### READING TEXT ###

Let f(x) = √x and g (x) = x be two functions

Question:

Let f(x) = √x and g (x) = x be two functions defined in the domain R+∪ {0}. Find

(i) (f + g) (x)

(ii) (f – g) (x)

(iii) (fg) (x)

(iv) (f/g) (x)

Solution:

(i)

(f + g)(x)

⇒ (f + g)(x) = f(x) + g(x)

⇒ f(x) + g(x) = √x + x

(ii)

(f – g)(x)

⇒ (f – g)(x) = f(x) – g(x)

⇒ f(x) – g(x) = √x–x

(iii)

(fg)(x)

⇒ (fg)(x) = f(x) g(x)

⇒ (fg)(x) = (√x)(x)

⇒ f(x)g(x)= x√x

(iv)

(f/q)(x) = f(x)/g(x)

###

→ THINGS TO DO
**A)** According to the text on two functions, in what domain are f(x) = √x and g (x) = x defined?
**B)** Please list the four expressions that come after the word "Find" under "Question:" in the text on two functions.

### DATASET CONTENT ###

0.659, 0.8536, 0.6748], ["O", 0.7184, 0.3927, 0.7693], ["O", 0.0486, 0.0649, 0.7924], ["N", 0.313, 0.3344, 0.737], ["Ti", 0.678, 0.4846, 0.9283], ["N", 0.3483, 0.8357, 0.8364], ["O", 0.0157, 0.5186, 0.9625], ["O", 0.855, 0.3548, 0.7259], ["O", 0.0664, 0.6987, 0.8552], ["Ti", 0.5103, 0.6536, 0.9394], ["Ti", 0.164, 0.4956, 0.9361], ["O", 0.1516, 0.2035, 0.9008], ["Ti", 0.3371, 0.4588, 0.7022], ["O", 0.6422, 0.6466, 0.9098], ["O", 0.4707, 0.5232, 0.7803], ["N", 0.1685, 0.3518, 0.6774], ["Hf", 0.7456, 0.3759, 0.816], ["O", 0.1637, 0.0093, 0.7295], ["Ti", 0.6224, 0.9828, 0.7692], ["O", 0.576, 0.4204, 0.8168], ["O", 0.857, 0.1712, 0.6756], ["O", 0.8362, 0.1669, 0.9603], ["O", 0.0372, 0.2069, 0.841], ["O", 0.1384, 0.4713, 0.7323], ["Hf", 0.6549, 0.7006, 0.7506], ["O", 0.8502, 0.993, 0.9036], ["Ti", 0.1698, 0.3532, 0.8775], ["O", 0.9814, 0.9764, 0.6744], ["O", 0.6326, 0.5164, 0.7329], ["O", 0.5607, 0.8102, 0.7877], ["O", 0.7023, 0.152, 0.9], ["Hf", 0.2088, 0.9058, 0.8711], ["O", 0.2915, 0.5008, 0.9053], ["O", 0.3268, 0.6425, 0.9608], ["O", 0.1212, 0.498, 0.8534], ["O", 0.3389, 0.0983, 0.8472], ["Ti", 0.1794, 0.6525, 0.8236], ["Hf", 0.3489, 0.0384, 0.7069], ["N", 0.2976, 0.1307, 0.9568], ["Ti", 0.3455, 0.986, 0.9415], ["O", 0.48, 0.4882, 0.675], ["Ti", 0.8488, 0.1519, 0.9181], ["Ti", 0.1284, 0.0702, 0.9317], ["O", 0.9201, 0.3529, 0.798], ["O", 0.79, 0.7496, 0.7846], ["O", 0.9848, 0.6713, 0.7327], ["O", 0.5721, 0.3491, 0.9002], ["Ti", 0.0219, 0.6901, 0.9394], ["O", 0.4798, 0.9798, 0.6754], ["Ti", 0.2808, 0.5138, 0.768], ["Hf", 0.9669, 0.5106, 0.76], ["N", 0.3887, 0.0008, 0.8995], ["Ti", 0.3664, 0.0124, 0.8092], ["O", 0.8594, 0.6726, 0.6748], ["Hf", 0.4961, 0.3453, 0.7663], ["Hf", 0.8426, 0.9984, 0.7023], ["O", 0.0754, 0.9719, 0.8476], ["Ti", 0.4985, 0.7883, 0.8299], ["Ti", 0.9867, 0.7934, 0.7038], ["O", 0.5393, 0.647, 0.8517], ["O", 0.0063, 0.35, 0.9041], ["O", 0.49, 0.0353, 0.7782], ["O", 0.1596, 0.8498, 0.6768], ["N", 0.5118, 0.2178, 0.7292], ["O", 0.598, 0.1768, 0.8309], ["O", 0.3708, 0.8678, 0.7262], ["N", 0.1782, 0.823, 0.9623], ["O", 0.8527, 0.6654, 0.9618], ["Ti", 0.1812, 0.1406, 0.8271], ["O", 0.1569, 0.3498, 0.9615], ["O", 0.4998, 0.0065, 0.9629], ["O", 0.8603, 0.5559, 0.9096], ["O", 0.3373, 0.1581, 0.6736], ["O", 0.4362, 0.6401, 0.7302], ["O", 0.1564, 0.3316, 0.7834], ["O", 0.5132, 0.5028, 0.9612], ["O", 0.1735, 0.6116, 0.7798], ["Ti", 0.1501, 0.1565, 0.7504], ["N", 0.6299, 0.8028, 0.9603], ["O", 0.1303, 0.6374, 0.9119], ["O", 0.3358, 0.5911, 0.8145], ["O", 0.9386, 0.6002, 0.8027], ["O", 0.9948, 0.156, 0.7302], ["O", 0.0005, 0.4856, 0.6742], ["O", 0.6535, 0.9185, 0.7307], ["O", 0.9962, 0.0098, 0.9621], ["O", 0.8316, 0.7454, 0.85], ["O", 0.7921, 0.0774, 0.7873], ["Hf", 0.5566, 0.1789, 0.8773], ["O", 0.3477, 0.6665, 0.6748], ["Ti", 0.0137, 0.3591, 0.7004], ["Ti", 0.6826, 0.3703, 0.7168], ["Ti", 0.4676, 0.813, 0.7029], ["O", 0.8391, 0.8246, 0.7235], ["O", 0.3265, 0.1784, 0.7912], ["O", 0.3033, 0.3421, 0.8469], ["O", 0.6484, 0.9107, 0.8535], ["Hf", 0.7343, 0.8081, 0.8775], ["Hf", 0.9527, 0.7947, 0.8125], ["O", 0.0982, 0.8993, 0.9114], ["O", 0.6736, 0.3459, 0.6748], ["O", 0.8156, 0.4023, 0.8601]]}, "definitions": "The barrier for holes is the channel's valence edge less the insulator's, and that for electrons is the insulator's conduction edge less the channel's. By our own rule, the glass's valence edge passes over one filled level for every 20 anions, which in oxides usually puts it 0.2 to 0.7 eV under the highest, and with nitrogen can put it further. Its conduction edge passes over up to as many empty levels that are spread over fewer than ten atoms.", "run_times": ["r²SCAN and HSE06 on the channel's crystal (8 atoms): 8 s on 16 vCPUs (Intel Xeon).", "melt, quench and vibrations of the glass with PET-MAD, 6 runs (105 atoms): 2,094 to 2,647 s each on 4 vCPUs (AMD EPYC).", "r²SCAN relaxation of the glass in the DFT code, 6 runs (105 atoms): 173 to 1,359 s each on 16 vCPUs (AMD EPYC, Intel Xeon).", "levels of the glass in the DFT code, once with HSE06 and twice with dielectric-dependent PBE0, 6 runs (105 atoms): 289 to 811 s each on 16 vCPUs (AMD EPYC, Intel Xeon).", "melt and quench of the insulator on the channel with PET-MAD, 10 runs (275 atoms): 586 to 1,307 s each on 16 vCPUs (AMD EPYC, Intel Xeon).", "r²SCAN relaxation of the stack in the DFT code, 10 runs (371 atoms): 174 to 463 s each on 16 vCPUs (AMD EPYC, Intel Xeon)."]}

###

→ ANSWER SET
**A)** R+∪ {0}

**B)**
(i) (f + g) (x)
(ii) (f – g) (x)
(iii) (fg) (x)
(iv) (f/g) (x)